SALT LAKE CITY -- Supporters of environmental activist Tim DeChristopher say he is out of solitary confinement after thousands of phone calls flooded the prison system.
DeChristopher's attorney claims he was placed in solitary confinement earlier this month because of an e-mail he'd sent to a friend asking about a donor to his legal defense fund. His lawyer says that email somehow got back to a congressman who complained.
"A member of congress had called and complained that Tim was threatening people outside of prison, so they had to investigate the threat," said Pat Shea, DeChristopher's attorney. "So there was no beginning of the investigation and there was no end."
DeChristopher was sentenced to two years in federal prison for sabotaging a BLM oil and gas auction of land near some of Utah’s most famous landmarks.

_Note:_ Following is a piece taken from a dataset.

DFT results

the surface reaction CHCHCCHCHC(ads) + O(ads) → CCHCHCCHC(ads) + OH(ads) on Ru(10$\bar{1}$1) was studied in RPBE//rev-vdW-DF2 (remark: not checked against measurements), where its reaction energy (each species adsorbed separately) equals 0.11 eV. C on Si's site next to a vacancy of Si in alpha-quartz SiO2 (P3221) (charge -3, spin 1/2, about C1 symmetry, nucleus: Si with 4 O at 1.60 to 1.64 Å, 1.6 Å from the atom with the most spin) was studied in HSE (remark: HSE06, which gave the structure, may spread the hole too far; the isotropic part lacks core polarization), where its principal ²⁹Si hyperfine value (smallest in size) equals 28.5 MHz, its principal ²⁹Si hyperfine value (middle in size) equals 34.3 MHz and its principal ²⁹Si hyperfine value (largest in size) equals 36.4 MHz. Within r2SCAN+rVV10, B-doped wurtzite AlN with B on 8.33% of cation sites, filling adjacent (0001) planes one after another (stress-free, Al44B4N48 cell, single domain) (remark: not checked against measurements) is found to have an elastic constant C11 of 405 GPa, an elastic constant C12 of 138 GPa, an elastic constant C13 of 112 GPa, an elastic constant C33 of 397 GPa and an elastic constant C44 of 125 GPa. the conversion of HF and Si(GeH$_3$)(SiH$_3$)$_2$(SiH$_2$OH) to SiH$_2$F(OH) and SiH(GeH$_3$)(SiH$_3$)$_2$ in an aqueous medium (undissociated molecules at 1 mol/L in pure water, no explicit solvent) was studied in DLPNO-CCSD(T)/CBS//B3LYP-D4 plus ωB97M-V/SMD solvation (remark: checked against only a few measurements; the continuum hydrates HF too weakly), where its Gibbs energy of reaction at 25 °C equals -132.6 kJ/mol. wurtzite Al0.67Sc0.33N with La on 8.33% of the cation sites (stress-free, one quasi-random Al28Sc16La4N48 cell, single domain) was studied in LDA (remark: the same calculation in r2SCAN+rVV10 missed its lab check), where its piezoelectric constant d33 equals 25.7 pm/V, its piezoelectric constant d31 equals -10.0 pm/V, its piezoelectric constant d15 equals -5.8 pm/V and its piezoelectric constant d33,f of a clamped film (along c) equals 13.09 pm/V. Within LAK + Landauer transport, an interstitial C solute at the asymmetric Σ75 CSL boundary (3 $\bar{4}$ 0)/(2 $\bar{1}$1 10) (misorientation angle 52.2°) in CsCl-structure RuAl (site ranked 16 of 125 from the most stable by a learned potential, 0.75 solute atoms per nm²) (remark: the same calculation in r2SCAN missed its lab check on pure metals' clean boundaries) is found to have a specific resistance added to the clean boundary's of 0.186 fΩ m², a specific resistance of 1.60 fΩ m², a mean electron reflection probability (incident from the (3 -4 0) grain) of 68.4 %, a mean electron reflection probability (incident from the (2 -11 10) grain) of 68.5 % and a Landauer conductance per area of 0.4279 ×10¹⁵ S/m². the gas-phase ion-pair dissociation e⁻ + WF$_4$Cl$_2$ → WF$_3$Cl$_2$⁺ + F⁻ + e⁻ was studied in PBE0-D3(BJ)//ωB97X-D3(BJ) (remark: not checked against measurements), where its thermochemical threshold energy at 0 K equals 9.80 eV. Within LAK on r2SCAN geometries, an O atom (bonded to 4 Zn; 3.40 Å from the defect) at an O vacancy (charge +2; the missing O was bonded to 1 In, 1 Ga and 2 Zn; nearest metals Zn at 1.7 Å, Zn at 2.1 Å, Ga at 2.3 Å, In at 2.7 Å and Zn at 3.1 Å) in amorphous oxide with a metal composition of In:Ga:Zn = 1:1:4 (remark: such values missed their lab check; a learned potential made the glass) is found to have a quadrupole coupling C_Q of ¹⁷O of -2.29 MHz. Nb$_{\mathrm{Zn}}$ in ZnInGaO$_4$ (R3m) (ordered model, charge +3, no free-carrier scattering, 1e20 defects/cm³, 300 K, relaxation-time approximation) was studied in PBEsol (partly with r2SCAN force constants) + T-matrix and Boltzmann transport (remark: the same calculation in r2SCAN missed its lab check on dopants that give free carriers; the defect's scattering is probably a little low; the real, disordered material conducts heat much less well), where its phonon frequency (below which 50% of the heat is carried) equals 1.3 THz and its phonon mean free path (below which 50% of the heat is carried) equals 240 nm. Within r2SCAN+rVV10, an unsupported 5-cation-layer slab model of the brookite TiO$_2$ (210) surface (indexed on a 9.2 × 5.4 × 5.1 Å cell, bare) (remark: not checked against measurements) is found to have a surface energy (mean of both faces) of 1.12 J/m² and a magnitude of the difference between its faces' vacuum levels of 0.00 eV. The reaction MoF6 → MoF5* + F* (dissociative adsorption) on adsorbate-free α-Al$_2$O$_3$(0001) surface (1.37 nm² cell) was studied in rev-vdW-DF2//r2SCAN+rVV10 (remark: not checked against measurements; the path was followed in a higher electronic state; the surface has already gained unpaired spins), where its adsorption energy before reaction (negative if bound) equals -1.27 eV. Within r2SCAN+rVV10, a w-AlN(0001) parallel-plate capacitor (CoSi$_2$(110) plates, shorted, V = 0) (8 cation planes thick, fluorite-type CoSi2 strained to fit the film, abrupt single-domain model, planes counted from the interface that the polarization points away from) (remark: not checked against measurements) is found to have a density of states at the Fermi level in cation plane 7 of 0.0047 per eV per cation and a density of states at the Fermi level in cation plane 8 of 0.032 per eV per cation. SiCl$_3$N(C(CH$_3$)(NCH(CH$_3$)$_2$))(CH(CH$_3$)$_2$) adsorbed at the NiSi(111) facet with mixed nickel and silicon termination was studied in rev-vdW-DF2 (remark: a lower, chelated state may have been missed), where its zero-point energy change on adsorption equals -0.04 eV, its net Bader charge on the adsorbate equals -1.25 e, its work function change on adsorption (one adsorbate per 1.54 nm²) equals -0.18 eV and its highest harmonic wavenumber of the adsorbate equals 3050 cm-1. Within RPBE//r2SCAN+rVV10, the reaction CH3* + H* → CH4(g) (recombinative desorption) at two neighbouring top atoms (Ga-CH3 and Ga-H) on H-terminated In$_{0.25}$Ga$_{0.75}$N(0001) apart from the reaction site (H on three top atoms in four, 1.11 nm² cell) (remark: r2SCAN+rVV10 missed its lab check on barriers; one random arrangement of the alloy) is found to have an activation barrier of 2.28 eV and a reverse barrier (from the adsorbed products) of 0.91 eV. Hf$_{0.5}$Zr$_{0.5}$O$_2$ with tungsten on 6.25% of its cation sites and charge-compensating vacancies on 3.12% of its cation sites, in the polar orthorhombic Pca2_1 phase (stress-free, one quasi-random Zr15Hf14W2O64 cell, single domain, axis 1 the long one and 3 along the polarization as counted from fluorite) was studied in r2SCAN+rVV10 (remark: not checked against measurements), where its elastic constant C44 equals 85 GPa, its elastic constant C55 equals 83 GPa and its elastic constant C66 equals 122 GPa. An In atom (bonded to 5 O; 3.76 Å from the defect) at an O vacancy holding two H (charge 0; as two H on metals; the missing O was bonded to 3 In; nearest metals In at 2.0 Å, In at 2.2 Å, In at 2.5 Å, Zn at 2.6 Å and In at 3.6 Å) in amorphous oxide with a metal composition of In:Ga:Zn = 3:1:1 was studied in LAK on r2SCAN geometries (remark: such values missed their lab check, which had only other elements; a learned potential made the glass), where its quadrupole coupling C_Q of ¹¹⁵In equals 99 MHz. wurtzite Al0.67Sc0.33N with Ca on 4.17% of the cation sites and Si on 4.17% of the cation sites (stress-free, one quasi-random Al28Sc16Si2Ca2N48 cell, lowest unconstrained path found for polarization reversal in 48 formula units) was studied in HSE06 on r2SCAN+rVV10 geometries, where its calculated band gap (at the transition state) equals 3.83 eV. Gd on In's site in zinc-blende InP (F-43m) (neutral, 1e20 defects/cm³) was studied in HSE06 (partly with r2SCAN force constants) + T-matrix and Boltzmann transport (remark: the same calculation in r2SCAN missed its lab check), where its lattice thermal conductivity at 300 K (free paths limited by boundaries to 20 nm) equals 3.97 W/(m K), its lattice thermal conductivity at 300 K (free paths limited by boundaries to 100 nm) equals 8.76 W/(m K) and its lattice thermal conductivity at 300 K (free paths limited by boundaries to 1000 nm) equals 16.5 W/(m K). the gas-phase reaction Si3H8 + NH3 → SiH(SiH3)2(NH2) + H2 was studied in transition-state theory on PBE0-D3(BJ) (remark: not checked against measurements; the barrier from the reactants' complex may be much higher), where its log10 of the rate per molecule in s⁻¹ under 100 Pa of the co-reactant (200 °C) equals -13.3, its log10 of the rate per molecule in s⁻¹ under 100 Pa of the co-reactant (300 °C) equals -10.5 and its log10 of the rate per molecule in s⁻¹ under 100 Pa of the co-reactant (400 °C) equals -8.6. Within r2SCAN+rVV10, the reaction C6H6N* + H2O → aniline + OH* at a full inhibitor layer of aniline (bound by aniline → C6H6N* + ½ H2; 4.5 per nm²) on bare TiN(100) (1.78 nm² cell) is found to have a Bader charge of the reacting Ti atom at the transition state of 1.97 e, a Bader charge of the reacting N atom at the transition state of -1.28 e, a Bader charge of the reacting O atom at the transition state of -1.22 e and a Bader charge of the reacting H atom at the transition state of 0.57 e. near-interface regular Si–O bond, a-HfO$_2$ on a-SiO$_2$ (1.3 Å into the amorphous SiO2 from interface 1, total charge 0, reaction: Si-O + H2 → Si-H + H-O) was studied in r2SCAN+rVV10 + transition-state theory with a kT/h prefactor (remark: one path at one site in one model; not checked against measurements), where its log10 of the zero-point-corrected forward rate per second (at 125 °C) equals -38.0 and its log10 of the zero-point-corrected forward rate per second (at 400 °C) equals -17.0. Within r²SCAN, (110) cleavage through a layer of substitutional S on Mo sites in Mo (Im$\bar{3}$m) (3.56 S per nm² or 1 per 4 primitive cells of the plane, neutral cell, cut between atomic planes 2.23 Å apart) is found to have a traction (at a rigid opening of 2.2 Å) of 7.83 GPa. Within r²SCAN, interstitial phosphorus (P$_{\mathrm{i}}$) diffusion in periclase (MgO) (path: the lowest for long-range travel, charge +3) (remark: a rival form or path lies close; not checked against measurements) is found to have a lowest principal value of the saddle's elastic dipole less the ground state's orientation average (positive if it expands the crystal) of -5.6 eV, a middle principal value of the saddle's elastic dipole less the ground state's orientation average (positive if it expands the crystal) of 2.7 eV and a highest principal value of the saddle's elastic dipole less the ground state's orientation average (positive if it expands the crystal) of 15.5 eV. Ca-substituted wurtzite ZnO (4.17% cation-site substitution) (stress-free, one quasi-random Zn46Ca2O48 cell, single domain) was studied in r²SCAN (remark: the same calculation in r2SCAN+rVV10 missed its lab check), where its piezoelectric constant d33 equals 13.7 pm/V, its piezoelectric constant d31 equals -6.6 pm/V, its piezoelectric constant d15 equals -13.1 pm/V and its piezoelectric constant d33,f of a clamped film (along c) equals 6.49 pm/V. C on Si's site next to O on N's site in β-Si3N4 (P63/m) (charge 0, spin 1/2, on the N site with 3 Si at a mean 1.73 Å, about Cs symmetry) was studied in PBEsol on HSE06 geometries, where its net spin on all the C atoms equals 0.56 electrons, its net spin on all the N atoms equals 0.29 electrons, its net spin on all the O atoms equals 0.00 electrons and its net spin on all the Si atoms equals 0.15 electrons. Within r2SCAN+rVV10, Y-substituted wurtzite AlN (4.17% cation-site substitution) (stress-free, one quasi-random Al46Y2N48 cell, uniform polarization reversal through the layered hexagonal structure) (remark: not checked against measurements) is found to have a switching barrier of 224.9 meV per formula unit and an energy of the reversed state relative to the start, with the dopants left in place of 0.0 meV per formula unit. the gas-phase reaction SiH3(vinyl) → SiH3 + vinyl was studied in CCSD(T)//PBE0-D3(BJ) (remark: not checked against measurements), where its bond dissociation enthalpy at 298 K equals 398.5 kJ/mol. Within RPBE + harmonic transition-state theory on rescaled rev-vdW-DF2 geometries and vibrations, outward diffusion of F at the Al(111) surface (2.0 F atoms/nm², from its most stable site 2.15 to 4.3 Å deep to that up to 2.15 Å deep) (remark: not checked against measurements) is found to have a log10 of the rate constant in s⁻¹ (200 °C) of 6.5, a log10 of the rate constant in s⁻¹ (300 °C) of 7.6 and a log10 of the rate constant in s⁻¹ (400 °C) of 8.3. Cu$_{\mathrm{Si}}$ in TaSi$_2$ (P6$_2$22) was studied in r²SCAN (remark: not checked against measurements), where its solution energy (against bulk Cu and bulk Si) equals 0.76 eV. NH$_2$⁻ formation from gaseous HfF$_3$(NH$_2$) by electron-induced ion-pair dissociation, leaving HfF$_3$⁺ was studied in r2SCAN-D4//ωB97X-D3(BJ) (remark: not checked against measurements), where its thermochemical threshold energy at 0 K equals 11.97 eV. the gas-phase reaction SiH3(SiCl3) → SiH3 + SiCl3 was studied in a collision-limit estimate on r2SCAN-D4//PBE0-D3(BJ) (remark: not checked against measurements), where its log10 of an upper bound on the high-pressure rate constant in s⁻¹ (200 °C) equals -14.2, its log10 of an upper bound on the high-pressure rate constant in s⁻¹ (300 °C) equals -8.5 and its log10 of an upper bound on the high-pressure rate constant in s⁻¹ (400 °C) equals -4.5. Within ωB97M-V//ωB97X-D3(BJ), the gas-phase bond fission of IrClBr$_2$ yielding IrBr$_2$ + Cl (remark: not checked against measurements) is found to have a bond dissociation energy at 0 K of 2.41 eV.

He registered as “Bidder 70″ and drove up the prices of the parcels, prosecutors claimed. His defense team countered that he did it to call attention to the issue of climate change.
Thousands of calls were made to the Bureau of Prisons by supporters of DeChristopher and he was taken out of solitary confinement and placed back in minimum security.
DeChristopher's group, Peaceful Uprising, didn't know which congressman filed that complaint. Members of the group pledged at a Thursday rally on the steps of the federal courthouse to find out, saying it concerned them that an "unnamed congressman" could wield so much power over any inmate in the federal prison system.
FOX 13 reached out to Utah's congressional delegation to see if they were the "unnamed congressman." Reps. Jason Chaffetz and Jim Matheson said no. Senators Orrin Hatch and Mike Lee also denied the claims. Rep. Rob Bishop's spokeswoman told FOX 13 that she didn't know.